The news of Mark Twain's death will bring, to an extraordinary degree, a sense of personal loss to millions of his countrymen. For his writings, grotesque, humorous, serious, always revealed the vivid personality behind them. No other man of his time was so well known to the public in all his moods. Occasionally you find someone -- Alexander Butts of The Star was a conspicuous example in Kansas City -- who is so broadly human and has such an intense interest in every side of life that instinctively you feel acquainted after the briefest sort of meeting. Mark Twain was a man of this class. To him, as to the ancient philosopher, nothing human was foreign.

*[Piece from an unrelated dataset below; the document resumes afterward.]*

0.281485, 13.505554], [3.994834, -1.335299, 13.743618], [8.841909, 5.091519, 13.495593], [4.788118, 6.461203, 11.691304], [6.914976, 4.854902, 11.704855], [3.712955, 0.524822, 11.6906], [5.842813, -1.079405, 11.695637], [8.001916, -2.674189, 11.653191], [3.970921, -1.341055, 9.788629], [8.779689, 5.107435, 9.794678], [5.586249, 0.794004, 9.788617], [5.041717, 4.58481, 9.792755], [1.834306, 0.276943, 9.783402], [5.833095, -1.071818, 7.87608], [5.313488, 2.687558, 7.916191], [4.800797, 6.44633, 7.918213], [6.922669, 4.837807, 7.885858], [3.714611, 0.537344, 7.895008], [5.032809, 4.509742, 6.086156], [1.809023, 0.333371, 6.105862], [4.043191, -1.339352, 5.831931], [8.817985, 5.090999, 6.064233], [5.586571, 0.850085, 6.054927], [4.158868, 6.774518, 4.537155]]}}, {"cell": "Σ5(100) twist boundary with one S", "site": "interstitial, with like sites only 1.88 Å apart, 5 neighbours at 2.19–2.28 Å and the next at 2.91", "energy_from_the_grain_eV": -1.107, "k_mesh": [4, 4, 2], "energy_eV": -642422.1774250559, "stress_GPa": [[-1.8965, 0.0592, -0.2711], [0.0592, -2.0673, -0.0061], [-0.2711, -0.0061, -2.5975]], "total_site_moment_bohr_magnetons": 0.0, "start_made_by": "relaxation in the learned potential PET-OMat", "start_angstrom": {"symbols": ["Rh", "Rh", "Rh", "Rh", "Rh", "Rh", "Rh", "Rh", "Rh", "Rh", "Rh", "Rh", "Rh", "Rh", "Rh", "Rh", "Rh", "Rh", "Rh", "Rh", "Rh", "Rh", "Rh", "Rh", "Rh", "Rh", "Rh", "Rh", "Rh", "Rh", "Rh", "Rh", "Rh", "Rh", "Rh", "Rh", "Rh", "Rh", "Rh", "Rh", "Rh", "Rh", "Rh", "Rh", "Rh", "Rh", "Rh", "Rh", "Rh", "Rh", "Rh", "Rh", "Rh", "Rh", "Rh", "Rh", "Rh", "Rh", "Rh", "Rh", "Rh", "Rh", "Rh", "Rh", "Rh", "Rh", "Rh", "Rh", "Rh", "Rh", "Rh", "Rh", "Rh", "Rh", "Rh", "Rh", "Rh", "Rh", "Rh", "Rh", "Rh", "Rh", "Rh", "Rh", "Rh", "Rh", "Rh", "Rh", "Rh", "Rh", "Rh", "Rh", "Rh", "Rh", "Rh", "Rh", "Rh", "Rh", "Rh", "Rh", "S"], "cell": [[8.060381, -2.686794, 0.0], [2.686794, 8.060381, 0.0], [0.0, 0.0, 19.503282]], "positions": [[8.075303, 2.689812, 15.7608], [2.65122, 2.706376, 15.747852], [2.668316, 5.36185, 15.751619], [8.060493, -2.67181, 15.497018], [8.05673, 0.041489, 15.752628], [9.393337, 4.044056, 17.565971], [4.022118, 4.048188, 17.573138], [6.690392, 1.363164, 17.557794], [1.330439, 1.343408, 17.558232], [1.324564, 4.045903, 17.601583], [-0.019173, 0.006703, -0.056567], [8.040908, -0.012488, -0.070263], [8.02613, 2.715963, -0.04765], [2.689001, 2.696248, -0.064872], [2.676995, 5.419909, -0.037929], [1.345496, 1.353279, 1.813911], [1.329897, 4.022965, 1.77113], [9.316571, 4.077151, 1.920408], [4.006485, 4.09384, 1.854076], [6.730284, 1.314217, 1.8096], [2.660272, 2.762951, 3.705747], [2.547718, 5.357782, 3.668066], [5.394037, 2.89544, 3.972318], [8.177901, 0.009323, 3.656417], [8.075978, 2.508853, 3.677455], [3.010767, 6.234231, 13.479042], [7.812858, -0.80872, 13.46941], [7.262385, 3.002671, 13.471035], [9.431188, 1.368033, 13.728095], [3.558513, 2.432437, 13.475929], [7.573502, 1.107431, 11.665184], [1.645705, 2.192982, 11.664494], [9.177462, 3.242745, 11.667154], [3.249897, 4.32163, 11.661585], [5.418845, 2.712273, 11.621546], [9.44995, 1.370788, 9.765025], [3.533219, 2.450845, 9.76366], [2.986946, 6.19308, 9.764417], [7.82966, -0.765667, 9.76118], [7.316757, 2.984116, 9.74979], [3.255436, 4.331681, 7.858655], [8.109483, -2.661124, 7.906461], [7.596473, 1.112106, 7.851055], [1.643456, 2.202607, 7.861103], [9.200787, 3.240325, 7.846065], [7.851266, -0.80493, 6.019534], [7.303992, 3.007314, 6.022412], [9.434297, 1.356748, 5.768454], [3.52426, 2.471869, 6.045074], [3.044488, 6.229469, 5.976116], [2.714166, 0.003806, 15.747816], [8.015254, 5.382078, 15.734734], [5.359204, -0.021663, 15.742905], [5.367472, 2.703315, 15.500611], [5.36135, 5.418805, 15.743662], [4.034578, 1.354169, 17.556978], [6.702799, -1.353081, 17.545691], [4.019114, 6.747358, 17.562585], [6.686505, 4.042196, 17.55728], [4.015849, -1.337752, 17.590097], [5.340624, 2.687698, -0.043414], [5.356219, 5.388166, -0.010916], [2.682459, 0.008357, -0.01548], [8.045895, 5.381471, -0.019097], [5.366305, -0.008797, -0.029626], [6.66694, 4.00647, 1.804112], [4.060374, -1.414653, 1.963892], [4.066738, 1.365488, 1.833487], [6.741957, -1.354775, 1.796244], [3.960509, 6.783013, 1.857172], [7.390648, 4.866692, 4.101477], [5.939343, -1.060637, 4.200997], [8.037319, -2.719301, 3.946818], [5.070254, 5.610526, 3.81984], [2.678125, 0.086593, 3.724992], [5.697388, 0.860192, 13.477339], [5.128079, 4.564392, 13.463531], [1.890279, 0.315666, 13.46796], [4.05774, -1.320688, 13.715685], [8.928852, 5.118819, 13.472303], [4.886623, 6.485515, 11.663172], [7.016864, 4.875248, 11.657386], [3.810832, 0.557578, 11.662439], [5.937937, -1.055459, 11.661908], [8.1012, -2.658198, 11.625068], [4.077539, -1.309094, 9.758658], [8.892277, 5.132288, 9.751909], [5.692559, 0.81487, 9.751125], [5.140326, 4.61804, 9.759831], [1.944695, 0.307771, 9.766789], [5.948902, -1.036566, 7.84899], [5.429168, 2.696478, 7.892294], [4.87217, 6.486325, 7.879386], [7.032214, 4.874755, 7.869045], [3.790836, 0.568587, 7.870073], [5.141789, 4.557487, 6.08111], [1.880638, 0.327477, 6.063461], [3.967495, -1.343281, 5.903506], [8.988796, 5.115754, 6.023407], [5.66635, 0.891959, 5.999643], [4.768647, 0.77365, 3.91819]]}, "relaxed_by_dft_angstrom": {"symbols": ["Rh", "Rh", "Rh", "Rh", "Rh", "Rh", "Rh", "Rh", "Rh", "Rh", "Rh", "Rh", "Rh", "Rh", "Rh", "Rh", "Rh", "Rh", "Rh", "Rh", "Rh", "Rh", "Rh", "Rh", "Rh", "Rh", "Rh", "Rh", "Rh", "Rh", "Rh", "Rh", "Rh", "Rh", "Rh", "Rh", "Rh", "Rh", "Rh", "Rh", "Rh", "Rh", "Rh", "Rh", "Rh", "Rh", "Rh", "Rh", "Rh", "Rh", "Rh", "Rh", "Rh", "Rh", "Rh", "Rh", "Rh", "Rh", "Rh", "Rh", "Rh", "Rh", "Rh", "Rh", "Rh", "Rh", "Rh", "Rh", "Rh", "Rh", "Rh", "Rh", "Rh", "Rh", "Rh", "Rh", "Rh", "Rh", "Rh", "Rh", "Rh", "Rh", "Rh", "Rh", "Rh", "Rh", "Rh", "Rh", "Rh", "Rh", "Rh", "Rh", "Rh", "Rh", "Rh", "Rh", "Rh", "Rh", "Rh", "Rh", "S"], "cell": [[8.060381, -2.686794, 0.0], [2.686794, 8.060381, 0.0], [0.0, 0.0, 19.503282]], "positions": [[8.068674, 2.692862, 15.761597], [2.647238, 2.707022, 15.746193], [2.667137, 5.366691, 15.75405], [8.060055, -2.668845, 15.500531], [8.052117, 0.044343, 15.752295], [9.391605, 4.050936, 17.561441], [4.020951, 4.048528, 17.572033], [6.687793, 1.367168, 17.551916], [1.326689, 1.346935, 17.55528], [1.322365, 4.054678, 17.600563], [-0.022472, 0.00706, -0.057022], [8.040436, -0.003772, -0.073709], [8.029171, 2.718982, -0.048158], [2.687274, 2.696784, -0.061957], [2.674986, 5.415272, -0.040861], [1.33101, 1.355821, 1.808316], [1.32546, 4.025096, 1.785381], [9.324001, 4.07506, 1.917601], [4.004841, 4.093913, 1.85362], [6.73021, 1.322974, 1.811147], [2.662932, 2.760698, 3.700829], [2.550219, 5.360446, 3.675706], [5.387469, 2.881173, 3.960246], [8.165858, -0.006387, 3.647539], [8.072426, 2.510536, 3.675675], [3.013052, 6.230942, 13.477375], [7.820298, -0.809676, 13.469459], [7.271775, 3.002578, 13.466387], [9.435215, 1.370261, 13.720757], [3.564049, 2.43436, 13.47771], [7.578084, 1.107138, 11.665784], [1.650929, 2.192368, 11.665552], [9.180998, 3.241009, 11.664135], [3.252248, 4.321718, 11.661732], [5.425635, 2.713228, 11.623581], [9.455082, 1.370173, 9.757823], [3.534471, 2.450248, 9.767274], [2.994638, 6.189523, 9.764343], [7.832061, -0.766312, 9.764047], [7.318026, 2.985635, 9.74642], [3.266347, 4.322874, 7.85568], [8.109903, -2.664617, 7.902323], [7.596001, 1.112511, 7.846946], [1.637933, 2.20119, 7.859112], [9.206624, 3.234276, 7.849813], [7.855591, -0.806161, 6.025958], [7.312696, 2.998916, 6.037241], [9.436674, 1.361805, 5.764826], [3.515686, 2.470665, 6.036876], [3.046184, 6.221354, 5.981765], [2.708905, 0.005492, 15.751734], [8.012572, 5.382385, 15.734282], [5.355407, -0.014832, 15.744694], [5.364152, 2.705955, 15.502789], [5.355838, 5.419627, 15.74445], [4.031031, 1.356996, 17.561616], [6.699706, -1.35031, 17.544027], [4.015339, 6.748418, 17.563798], [6.684359, 4.045754, 17.558114], [4.014431, -1.336664, 17.586337], [5.343401, 2.691596, -0.041304], [5.353408, 5.385291, -0.018082], [2.675635, 0.012358, -0.020499], [8.045466, 5.383527, -0.017058], [5.364494, -0.001795, -0.030897], [6.66919, 4.016889, 1.810815], [4.047227, -1.40033, 1.96442], [4.069823, 1.365041, 1.833982], [6.730007, -1.358764, 1.793085], [3.95797, 6.780311, 1.852436], [7.369757, 4.85234, 4.122578], [5.938368, -1.066443, 4.185922], [8.029335, -2.724418, 3.947895], [5.064075, 5.62175, 3.80368], [2.656529, 0.102773, 3.72156], [5.702417, 0.857963, 13.479595], [5.134052, 4.567182, 13.462746], [1.897124, 0.315091, 13.468874], [4.062142, -1.319023, 13.714892], [8.930117, 5.12046, 13.473341], [4.891005, 6.486783, 11.664922], [7.021015, 4.875654, 11.6568], [3.81535, 0.558367, 11.663837], [5.941938, -1.054241, 11.662751], [8.10644, -2.658856, 11.627387], [4.081243, -1.311358, 9.757714], [8.899005, 5.13102, 9.755479], [5.695303, 0.816442, 9.754094], [5.143065, 4.614235, 9.759781], [1.945067, 0.305868, 9.768715], [5.954633, -1.037953, 7.858178], [5.424465, 2.691135, 7.883885], [4.87992, 6.484788, 7.87626], [7.035437, 4.869789, 7.872062], [3.792394, 0.570115, 7.872314], [5.155732, 4.564406, 6.073477], [1.888889, 0.309974, 6.06808], [3.989551, -1.33621, 5.91645], [8.979125, 5.11192, 6.033792], [5.664008, 0.87948, 6.00648], [4.758694, 0.75866, 3.922576]]}}], "run_times": ["r²SCAN equation of state in the DFT code (1 atoms): 7 s on 16 vCPUs (AMD EPYC).", "vibrations with the learned potential PET-OMat (108 atoms): 112 s on 16 vCPUs (AMD EPYC).", "search for sites, and vibrations, with the learned potential PET-OMat, 4 runs (88 to 108 atoms): 75 to 276 s each on 16 vCPUs (AMD EPYC, Intel Xeon).", "r²SCAN relaxation, 14 runs (88 to 108 atoms): 40 to 655 s each on 16 vCPUs (AMD EPYC, Intel Xeon).", "search for the boundary's structure with the learned potential PET-OMat, 3 runs (88 to 100 atoms): 59 to 96 s each on 16 vCPUs (AMD EPYC)."]}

The great inventor, the great statesman, the great writer, is the man who above all his fellows sees the importance of the obvious. His achievements seem so simple that people say, "Why didn't I think of that?" Theodore Roosevelt has been constantly charged with uttering platitudes. Louis Blanc complained that when Thiers spoke every fool in France exclaimed, "Why, that's just what I have been thinking!" In this universal human quality was the power of Mark Twain. He was much more than a humorist. He was a humanist. His writings were constantly illumined by flashes of the keenest insight into human nature. He knew what all of us feel and think, but what we are deterred from various reasons from saying. Consider, for instance, the characterization of the old fashioned Sunday which he imputed to Adam in his "Diary":

Sunday -- pulled through.

Which was the way all young people of a generation ago felt, but didn't say. His "Connecticut Yankee in King Arthurs's Court," "Tom Sawyer," "Pudd'nhead Wilson," and his travel books abound in observations of this sort. When he wrote of the Congo atrocities in a magazine article a few years ago he adopted the expedient of stripping King Leopold and standing him in front of a mirror to reflect on the futility of existence -- for after all a sovereign was only a bandy-legged, scrawny-armed creature, with nothing to distinguish him from the meanest of his subjects when once the trappings of royalty were removed.

After the death of a daughter a dozen years ago Mr. Clemens wrote a moving bit of verse for one of the magazines. An editorial comment on it was printed in The Star and a copy of the paper sent him. His reply was so characteristic that it is worth printing:

I suppose we are all poets when we are under the stress of deep feeling, and that when the stress comes often we devote ourselves to poetry instead of prose, but are not moved to this when intervals of years supervene between the powerful impulses. I realize that my intervals are of the widest, and that consequently I am distinctly condemned to prose. Still, I am satisfied, for I was born indolent, and even the indolent can dig prose and get recreation and entertainment out of it.

Always beneath the humor was the deep feeling that belongs to the rich personality. Indeed, with Mark Twain, his humor was little more than the evidence of his sense of values. He had suffered deeply, but he never lost his sense of proportion and he found life worthwhile up to the very beginning of the end.